During these years, the researchers have developed a large number of variants of the above schemes.

3. Run-Length-Based Codes

The first data compression codes that researchers investigated for compressing scan vectors were encoded by runs of repeated values.

3.1. Simple-Run-Length Code

In Table 1, a variable number of bits are encoded by a fixed number of bits. Jas and Touba [6] used the above scheme to encode runs of 0s. To increase the prevalence of runs of 0s, this scheme uses cyclical scan architecture to allow the application of difference vectors, where the difference vector between test cubes 𝑡1 and 𝑡2 is equal to 𝑡1 XOR 𝑡2. Careful ordering of the test cubes maximizes the number of 0s in the difference vectors, thereby improving the effectiveness of run-length coding.

3.2. Golomb Codes

As shown in Table 2, Chandra and Chakrabarty [7, 9] and Li and Chakrabarty [8] proposed a technique based on Golomb codes that encode runs of 0s with variable-length code words. The code words are divided into groups of equal size 𝑚 (𝑚 is any power of 2). Each group 𝐴𝑘 is assigned a group prefix “(k –1) 1s followed by a 0” and as each group contains uniquely identifiable symbols, the final code word consists of a group prefix and a tail of 𝑁 bit which identifies the member in the group. The use of variable-length code words allows for efficient encoding of longer runs, although it requires a synchronization mechanism between the tester and the chip. This scheme is applied to difference vector derived the same way as in [6].
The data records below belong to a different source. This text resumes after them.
## Ba3Au (Cmcm), neutral H at an interstitial site, supercell of 24 atoms, under gold-rich conditions
GGA-PBEsol results
defect formation energy: -0.70 eV

## Na2AgSbCl6 (R3), neutral Sb vacancy, 40-atom cell, from the pure elements
SevenNet-l3i5 (machine-learned potential) results
defect formation energy: 2.61 eV

## InGa3Al4P8 (R3m), neutral P vacancy (site 8 of 8), 48-atom cell, from the pure elements
r²SCAN results
defect formation energy: 2.45 eV

## Sr2IrPt3Al4 (P-4m2), neutral Ir self-interstitial, 30-atom supercell, referenced to the pure elements
r²SCAN results
remark: doubtful: a label or description may not fit the structure that was computed
defect formation energy: 1.85 eV

## ZnInNO (Pca21), neutral In-on-Zn antisite defect, 32-atom supercell, referenced to the pure elements
r²SCAN results
defect formation energy: 0.69 eV

## RhPtPdSn (Pmmm), neutral Rh-on-Sn antisite defect, 32-atom supercell, referenced to the pure elements
PET-OMat-S (machine-learned potential) results
defect formation energy: 2.19 eV

## Mg3Sc3Rh2 (P-62m), neutral vacant Sc site, 24-atom supercell, referenced to the pure elements
PET-OMat-S (machine-learned potential) results
defect formation energy: 2.66 eV

## Ga6AlP3As4 (Imm2), neutral Al-on-P antisite defect (site 3 of 3), 28-atom supercell, referenced to the pure elements
r²SCAN results
defect formation energy: 2.99 eV

## Ti3CoPd2 (P4/mmm), neutral vacant Co site, 24-atom supercell, referenced to the pure elements
MACE-MPA-0 (machine-learned potential) results
defect formation energy: 1.83 eV

## Y4FeGa12 (Im-3m), neutral vacant Ga site (5-fold site), 34-atom supercell, referenced to the pure elements
r²SCAN+rVV10 results
remark: doubtful: it includes the strain energy of another functional's geometry
defect formation energy: 1.64 eV

## Pb2AsI (R3m), neutral H at an interstitial site, 28-atom supercell, referenced to the pure elements
r²SCAN+SOC results
remark: doubtful: it includes the strain energy of another functional's geometry
defect formation energy: 0.76 eV

## Pb5SSe3Te (Cm), neutral Pb-on-Se antisite defect (site 3 of 3), 30-atom supercell, referenced to the pure elements
r²SCAN results
defect formation energy: 3.10 eV

## La4CuZn (P4/mmm), neutral La-on-Zn antisite defect, 24-atom supercell, referenced to the pure elements
MACE-MPA-0 (machine-learned potential) results
defect formation energy: 1.16 eV

## ordered Hg0.5Zn0.5Te (Pna21), neutral vacant Te site (site 1 of 2), 32-atom supercell, referenced to the pure elements
r²SCAN results
defect formation energy: 1.77 eV

## Sc7P3 (P63mc), neutral Sc vacancy (site 1 of 3), 40-atom cell, Sc-rich
r²SCAN+rVV10 results
defect formation energy: 2.77 eV

## CdHgSSe (Cm), neutral vacant Se site (next to 1 Cd and 3 Hg), 32-atom supercell, referenced to the pure elements
HSE results
remark: doubtful: it includes the strain energy of another functional's geometry
defect formation energy: 1.73 eV

## Sn3S2Se4, neutral Sn vacancy (next to 1 S and 5 Se) in a sheet, 27-atom cell, from the pure elements
LAK results
remark: doubtful: it includes the strain energy of another functional's geometry
defect formation energy: 2.84 eV

## ordered WSe1.5Te0.5 (P-6m2), neutral Te-on-Se antisite defect (site 1 of 3), 36-atom supercell, referenced to the pure elements
HSE results
remark: doubtful: it includes the strain energy of another functional's geometry
defect formation energy: 0.78 eV

## ZrTi4S10 (P-3m1), neutral S-on-Ti antisite (site 2 of 2), 45-atom cell, from the pure elements
SevenNet-l3i5+D3(BJ) (machine-learned potential) results
defect formation energy: 5.30 eV

## Mg2Zn3Se4Te (R3m), neutral Te-on-Se antisite defect (site 4 of 4), 40-atom supercell, referenced to the pure elements
vdW-DF-cx results
remark: doubtful: it includes the strain energy of another functional's geometry
defect formation energy: 1.21 eV

## ordered Mg0.2Zn0.8 (C2/m), neutral vacant Zn site, supercell of 30 atoms, under zinc-rich conditions
PET-OMAD-S (machine-learned potential) results
defect formation energy: 0.42 eV

## Hf2Mo2C3 (P-1), neutral C vacancy (next to 4 Hf and 2 Mo), 35-atom cell, from the pure elements
rev-vdW-DF2 results
remark: doubtful: it includes the strain energy of another functional's geometry
defect formation energy: 1.80 eV

## HfZrS2Se2 (P21/m), neutral Se-on-Hf antisite, 24-atom cell, from the pure elements
DFT-LDA results
remark: doubtful: it includes the strain energy of another functional's geometry
defect formation energy: 5.18 eV

## Mn2Zn5Ga (Pbam), neutral Zn vacancy (site 3 of 3), 32-atom cell, from the pure elements
PET-OMat-S (machine-learned potential) results
defect formation energy: 1.02 eV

Encoded sequence corresponding to 001 0000001 001.. is 010 1010 010.  

3.3. Frequency-Directed Run-Length Codes
Original Test Data: 0 0 1  1 11 1  0 0 0 0 1 11 11 1.Run Length:      2    0 0 0 0   4   0  0  0  0  0.Encoded Test Data: 1000 00 00 00 00 1010 00 00 00 00 00.

In 2001, Chandra and Chakrabarty [10, 11] proposed a new scheme based on the observation that the frequency of runs of 0s with run length less than 20 is high and even within the range of 0 to 20, the frequency of runs of length 𝑙 decreases rapidly with increasing 𝑙. So test data compression can be more efficient if the runs of 0s with shorter run length are mapped to shorter code words. So further optimization can be achieved using frequency-directed run-length (FDR) codes. The FDR is similar to Golomb code but the difference is the variable group size. The size of the 𝑖th group is equal to 2𝑖, that is, that group contains 2𝑖 members. Table 3 demonstrates the code words for different run lengths.

3.4. Extended FDR

The FDR code is very efficient for compressing data that has few 1s and long runs of 0s but inefficient for data streams that are composed of both runs of 0s and runs of 1s. Generally, test vectors contain 0s and 1s in group, that is, there will be a run of 1s followed by a run of 0s and vice versa. Maleh and Abaji proposed an extension of FDR (EFDR) [12]. Here, the run of 0s followed by bit “1” and the run of 1s followed by bit “0” are the coded same way as FDR but adding an extra bit at the beginning of FDR code word. Code words for this method are shown in Table 4.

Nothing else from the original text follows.